“Translation is everywhere,” proclaimed Matthew Sekac, Senior Director – Sales Strategy, Park IP Translations, at the IP Service World Conference held in November 2014 in Munich, Germany. In today’s world which is doing everything it can to ‘go global’ at a rapid pace, how can language translation stay far behind when it comes to being a part of the outsourcing era? Talk about it and you’ll find both supporters and detractors for the same; the supporters will vehemently claim that outsourcing is the only way to go, while the detractors will be equally vociferous in their point of view which says the opposite.
Well, why do we actually need to outsource translation in the first place? First and foremost, there is an ever-increasing requirement for translations today, especially in companies which operate on an international scale. But a question may arise in this regard–if companies like these are operating on such a big scale involving a number of different countries as clients, can’t they afford an internal translation department of their own, instead of outsourcing their translation work? They can; but this could have the repercussion of negatively affecting the overall performance of the company, since it is a capital-intensive strategy.

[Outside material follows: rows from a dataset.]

Computed values

VBrCl2 in P-1, triclinic | r2SCAN+U | formation energy -1.3 eV/atom
Pt2ZrIn in Fm-3m, cubic | PBE | mass per unit volume 13.42 g/cm³ | cohesive energy of the solid 5.70 eV/atom | density of states at the Fermi level 0.57 per eV per atom
IrPb in P63/mmc | PBE | cell volume per atom 22 Å³ per atom [experiment: volume = 19.21 Å³/atom (diffraction)]
CuNi3O4 in C2/m, monoclinic | r2SCAN+U (remark: the magnetic order is undecided) | maximum local magnetic moment 1.65 Bohr magnetons | J_s 0.16 T
Tl4Cu3F12 in R-3, rhombohedral | r2SCAN (remark: the magnetic order is undecided) | total magnetic moment per atom 0.0 Bohr magnetons per atom
Fr3SnBr5 in C2/c, monoclinic | HSE06 | calculated direct band gap 3.57 eV
BaAgAs in P63/mmc, hexagonal | r2SCAN | high-frequency dielectric constant ε_∞ (r2SCAN) 12.33
ThTi2O6 in C2/m, monoclinic | r2SCAN+rVV10 | mass per unit volume 6.12 g/cm³ | energy relative to the most stable decomposition products 10 meV per atom | cohesive energy of the solid 7.37 eV/atom [experiment: density = 6.13 g/cm³ (synthetic, calcined hydroxides, X-ray diffraction)]
Cr2UWO8 in P2 | HSE06 | calculated bandgap 0.5 eV
K2PdF6 in P-3m1, trigonal | r2SCAN | mass per unit volume 3.81 g/cm³ | energy relative to the most stable decomposition products -116 meV per atom | cohesive energy of the solid 3.57 eV/atom
Zn3Al2CrO8 in C2/m, monoclinic, double counting: following, kelvin: 600 | PBEsol+DMFT at 600 K | magnetic-ion contribution to the states at the poorer edge of that gap 0.0 %
LaMoO4Br in P-1, triclinic | r2SCAN | total magnetic moment per atom 0.0 Bohr magnetons per atom
WOsPt in P21/m, monoclinic | r2SCAN | cell volume per atom 15 Å³ per atom
Fr2PaOF5 in I4mm, tetragonal | r2SCAN+rVV10 | mass per unit volume 6.19 g/cm³ | energy relative to the most stable decomposition products 91 meV per atom
ZnSc2S4 in Fd-3m, start: r²SCAN | GW (G0W0 from r2SCAN) | calculated bandgap 2.1 eV [experiment: band gap = 2.07 eV (powder, diffuse reflectance)]
Na2MnSnS4 in P2/m, monoclinic | r2SCAN | mass per unit volume 3.57 g/cm³ | energy relative to the most stable decomposition products 20 meV per atom | cohesive energy of the solid 3.59 eV/atom | density of states at the Fermi level 0.07 per eV per atom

Moreover, when one talks about the increasing volumes of translation that are required, it doesn’t come as a single independent entity; compound it with the time factor, and there you have the actual scenario. There’s only a reasonable amount of work that can be done by an in-house translator per day, which roughly translates to around 2500 words. Enter, a Language Service Provider (LSP in short; what was initially known as a ‘translation agency’) which has numerous translators (both human and machine) working simultaneously on a number of different projects. As a result, it provides a broad range of translation and linguistic services, which can be customized as per a company’s needs and wants. A point to note here: Even though in-house translators may seem to be more cost-effective at first glance, if you’re looking to manage costs effectively in the long run, these Language Service Providers could hold the key.

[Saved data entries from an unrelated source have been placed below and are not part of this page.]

compound	symmetry	method	remark	ΔE_mix vs. Fmm2 ZrSi3O8 and Fmm2 ZrSn3O8 [meV/atom]
ZrSnSi2O8	Cm	RPBE	doubtful: it includes the strain energy of another functional's geometry	-8.305
ZrSn2SiO8	#8	PBE	doubtful: the cell and its end members may not have kept one structure	8.226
Calculated properties

tetragonal LiKO in I4/mmm was studied in PET-OMAD-S (machine-learned potential), where its B_0 equals 29 GPa.

β-Mg2P2O7 in C2/m (-0.8% biaxial strain in the (001) plane) was studied in DFT-PBEsol, where its distance from P to its farthest first-shell neighbor equals 1.576 angstrom and its lattice strain Δd/d_0 of the (001) planes equals 0.690 %.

Calculated properties

Crystal	Space group	System	experiment	Functional	Remark	Result
Cr2F5	#15	neutral interstitial Cu (Cu_i), chromium-rich, 28 atoms/cell	-	r2SCAN+rVV10	doubtful: it includes the strain energy of another functional's geometry	ΔEf 3.02 eV
CaF2-type PtGa2	-	(110)-oriented surface, slab thickness = 6.3 Å	bulk PtGa2 (CaF2 type, Fm-3m): band gap 0 eV (a metal, no gap)	DFT-PBE	-	calculated band gap 0.00 eV
Ru2ZnSi	#123	(110)-oriented surface, slab thickness = 4.1 Å	-	PET-OMat-S (machine-learned potential)	-	surface energy σ 1.95 J/m2
Cs2PbCdBr3Cl3	#47	-	-	SevenNet-0 (machine-learned potential)	-	ΔHf -1.48 eV/atom
Ag	#12	-	-	LAK	-	density of states N(E) averaged over approximately EF ± 0.4 eV 0.263 states/eV per atom
c-BP	-	(110)-oriented surface, slab thickness = 11.2 Å	-	DFT-PBEsol	-	average nearest-neighbor distance 1.929 Å; slab thickness between the outermost nuclei 9.870 Å; minimum interatomic distance 1.890 Å
Cd2MgZnS3Te	#6	Tl replacing Cd (Tl_Cd) (next to 3 S and 1 Te), 1-in-8 replacement	-	r2SCAN+rVV10	-	total spin magnetic moment of the cell 0.993 μ_B; largest local spin magnetic moment μ_spin 0.163 μ_B
CsCl-type LiMg	-	-	-	PET-OMat-S (machine-learned potential)	-	volume 20.1 Å3/atom
Ge4SnSiN8	#6	-	-	PBEsol+D3(BJ)	doubtful: it includes the strain energy of another functional's geometry	Ge2SiN4–Ge2SnN4 mixing energy (Pm endmembers as reference) 26.39 meV/atom
ilmenite MgTiO3	-	Nb replacing Ti (Nb_Ti), 12.5% Nb doping	-	r2SCAN+rVV10	-	total spin magnetic moment of the cell 1 μ_B; largest local spin magnetic moment μ_spin 0.140 μ_B
ordered Hf0.5Zr0.5Se2	#12	2D sheet, 1 monolayer	-	DFT-PBEsol	-	electron affinity χ 5.16 eV
corundum-type In2O3	#167	Zr replacing In (Zr_In), 1-in-12 replacement	-	DFT-PBE	doubtful: it includes the strain energy of another functional's geometry	ΔE_sub -4.69 eV
TiTaSiGe	#31	-	-	PET-OMat-S (machine-learned potential)	without LO-TO splitting	highest optical phonon frequency at Γ 390 cm⁻¹
ferroelectric LiNbO3	-	(11-20)-oriented surface, slab thickness = 5.1 Å	LiNbO3 (R3c): electron affinity 1.5 eV	DFT-PBE	-	electron affinity χ 2.67 eV
ordered Hf0.25Ti0.75	#123	(110)-oriented surface, slab thickness = 10.6 Å	-	DFT-PBEsol	doubtful: it includes the strain energy of another functional's geometry	surface energy σ 1.71 J/m2
AgGaSeTe	#156	(11-20)-oriented surface, slab thickness = 3.8 Å	-	DFT-PBEsol	doubtful: the cells may differ in a second way, such as a distortion that only some of them made, so their differences needn't come from the stated change	electron affinity χ 3.99 eV
YPtBi	F-43m	(110) surface, 9.5 Å film	-	MACE-MPA-0+D3(BJ) (machine-learned potential)	-	surface energy σ 1.38 J/m2
Bi2S3	-	sheet	-	HSE06@PBE	-	ionisation energy 6.38 eV
PtNiGe2	#11	(010)-oriented surface, slab thickness = 7.2 Å	-	PBE+rVV10L	-	density of states N(E) averaged over approximately EF ± 0.2 eV 0.498 states/eV per atom
FeCo2NiB4	#38	neutral vacancy on the B sublattice (V_B) (next to 2 B, 3 Co, 2 Fe and 2 Ni), 24-atom supercell, referenced to the pure elements	-	SevenNet-l3i5 (machine-learned potential)	-	ΔEf 1.02 eV
SiO2	#33	(010)-oriented surface, slab thickness = 7.1 Å	SiO2 (amorphous): ionisation energy 9.4 eV	PBE+D3	-	ionisation energy 8.11 eV
Y3Au2	#127	(100)-oriented surface, slab thickness = 12.1 Å	-	DFT (LDA)	doubtful: it includes the strain energy of another functional's geometry	surface energy σ 1.35 J/m2
Al2InGaTeSe3	Cm	-	-	PET-OMAD-S+D3(BJ) (machine-learned potential)	-	Hill-averaged shear modulus GH 18.72 GPa; VRH Young's modulus 47.58 GPa; highest Gamma-point phonon wavenumber of the calculated cell 373.8 cm⁻¹; In3GaTeSe3–Al3GaTeSe3 mixing energy (Cm endmembers as reference) -8.627 meV/atom
Co2PtAl	#47	(110)-oriented surface, slab thickness = 4.3 Å	-	DFT-PBE	-	density of states N(E) averaged over approximately EF ± 0.2 eV 1.332 states/eV per atom; near-EF spin polarization -74.69 %; largest local spin magnetic moment μ_spin 1.617 μ_B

Translation is not a simple, one-step task; it involves a number of smaller, complex tasks, each of which needs to be taken care of to get the result of the desired quality. Here is where LSPs score over internal translation departments, at literally each step of the way. Translators need to be assessed and selected based on their expertise in a particular field, tasks need to be delegated and each project needs to be carefully managed to see that the translation reaches up to the client’s expectations, and at the same time making sure that the costs don’t scale up. No single company or business is equipped well enough to handle all types of requirements – marketing translations, UI translations, financial translations, to name a few – except an LSP which has the requisite resources with it. It has the technical know-how and expertise to take care of and deliver the finished product in a stipulated time period.
A translator has many different roles to perform –some of which are editing, proofreading, copywriting, translating, even taking care of the layout of the translated document as well as the graphics involved in certain cases. It’s not rocket science to see who can take care of the task and optimize the entire translation process at hand more effectively – a small, motley group of in-house translators or an outsourced LSP which has the bandwidth to take care of all this, in addition to managing budgets, timelines and in fact the entire project management.

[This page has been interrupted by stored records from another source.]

intermetallic BaMgPdZn (space group R3m, rhombohedral), neutral Mg-on-Pd antisite defect (Mg_Pd), 32-atom supercell, elemental reference states by HSE (remark: doubtful: it includes the strain energy of another functional's geometry) -> formation energy E_f 2.05 eV
La2Y3LuO9 (lanthanum yttrium lutetium oxide) (space group P3m1, trigonal), neutral O vacancy defect (Vac_O) (site 5 of 9), 45-atom supercell, elemental reference states by r²SCAN -> formation energy E_f 6.95 eV
HgC4N2H4Br2 (space group C2/m, monoclinic), neutral N vacancy defect (Vac_N), 26-atom supercell, elemental reference states by r²SCAN+D3(BJ) -> formation energy E_f 1.40 eV
SnPtO4 (tin platinum oxide) (space group P2/m, monoclinic), neutral Sn-on-Pt antisite defect (Sn_Pt), 24-atom supercell, elemental reference states by GGA-PBEsol -> formation energy E_f -3.55 eV
thiospinel Sc2MnS4, neutral Sc vacancy defect (Vac_Sc), 28-atom supercell, elemental reference states by r²SCAN (remark: not the ground state) -> formation energy E_f 8.59 eV
Ta2CrS6 (tantalum chromium sulfide) (space group C2/m, monoclinic), neutral Ta vacancy defect (Vac_Ta), 36-atom supercell, elemental reference states by SevenNet-0 (machine-learned potential) (remark: doubtful: it includes the strain energy of another functional's geometry) -> formation energy E_f 4.08 eV
MgAu8Al2 (space group P-1), neutral Mg-on-Al antisite, 33-atom cell, from the pure elements by HSE (remark: doubtful: it includes the strain energy of another functional's geometry) -> formation energy E_f 0.07 eV
HfNb2V3N6 (space group P3m1), neutral Hf-on-V antisite (site 2 of 3), 48-atom cell, from the pure elements by HSE (remark: doubtful: it includes the strain energy of another functional's geometry) -> formation energy E_f -1.49 eV
LiBa5Nb4O15 (space group R-3m), neutral Ba vacancy (site 1 of 3), 25-atom cell, from the pure elements by DFT-LDA (remark: doubtful: it includes the strain energy of another functional's geometry) -> formation energy E_f 7.29 eV
Ga6N5Sb (space group Pm, monoclinic), neutral Ga vacancy defect (Vac_Ga) (site 4 of 6), 24-atom supercell, elemental reference states by OFR2 (remark: doubtful: it includes the strain energy of another functional's geometry) -> formation energy E_f 3.95 eV
InAu2Sb (indium gold antimonide) (space group Pm, monoclinic), neutral Au vacancy defect (Vac_Au) (next to 2 Au, 4 In and 2 Sb), 32-atom supercell, elemental reference states by GGA-PBEsol -> formation energy E_f 0.63 eV
Sc2Se (scandium selenide) (space group P-3m1, trigonal), neutral H interstitial (H_i), 27-atom supercell, elemental reference states by MACE-MPA-0 (machine-learned potential) -> formation energy E_f -1.15 eV
Cd3STe2 (space group P3m1, trigonal), neutral S vacancy defect (Vac_S) (site 1 of 2), 48-atom supercell, elemental reference states by GGA-PBEsol -> formation energy E_f 2.47 eV
intermetallic Ca2MgZn3 (space group R-3m, rhombohedral), neutral Zn self-interstitial (Zn_i), 24-atom supercell, elemental reference states by r²SCAN -> formation energy E_f -0.20 eV
intermetallic Fe2CoPt3Ni2 (space group Pmmm, orthorhombic), neutral Co-on-Pt antisite defect (Co_Pt) (next to 4 Fe, 4 Ni and 4 Pt), 32-atom supercell, elemental reference states by MS-B86bl (remark: doubtful: it includes the strain energy of another functional's geometry) -> formation energy E_f 0.43 eV
intermetallic ZrCuAl2 (space group C2/m, monoclinic), neutral Cu-on-Al antisite defect (Cu_Al), 36-atom supercell, elemental reference states by GGA-PBEsol (remark: doubtful) -> formation energy E_f 0.44 eV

On the other hand, there are some concerns with the LSP system as well. For instance, there’s the issue of cost-effectiveness of a single project (if you’re not looking at it from a long-term point of view). Or, the quality of the outsourced translation, which can (if done shoddily) damage a brand’s reputation. And of course, the question of maintaining the privacy and confidentiality of your company’s assets in this digital age is also a major concern.
However, according to the results of a recent survey carried out by the Software and Document Localization (SDL): ‘75% of companies who translate, outsource either all or a major part of their translation process’. Like there are two sides to every coin, so is the case with translation outsourcing. The key is to find out which side has more benefits and then accordingly adapt the negatives to serve our purpose. And in this case, translation outsourcing is too heavily loaded with benefits to be set aside.
Taking the services of an LSP to deliver the finished translated product to your customer in no way means that one washes their hands of the entire task and refuses to take up any responsibility for the same. It’s like a mutual collaboration of sorts – the LSP vendors provide innovation and expertise to yield the perfect mix of price, time and quality benefits, which is a win-win situation for all three parties involved.
To quote American Senator Ron Kind, “Over the last few years, the world has become a smaller and more integrated place with technology that is leveling the playing field like never before.” Agreed, thanks to the interconnections and translations which do their bit in making us ‘a global economy’. And as far as translation is concerned, outsourcing – partial or full, as the case may be –can go a long way in helping companies to focus on their core unique strengths and also deliver the finest quality finished product to their consumers.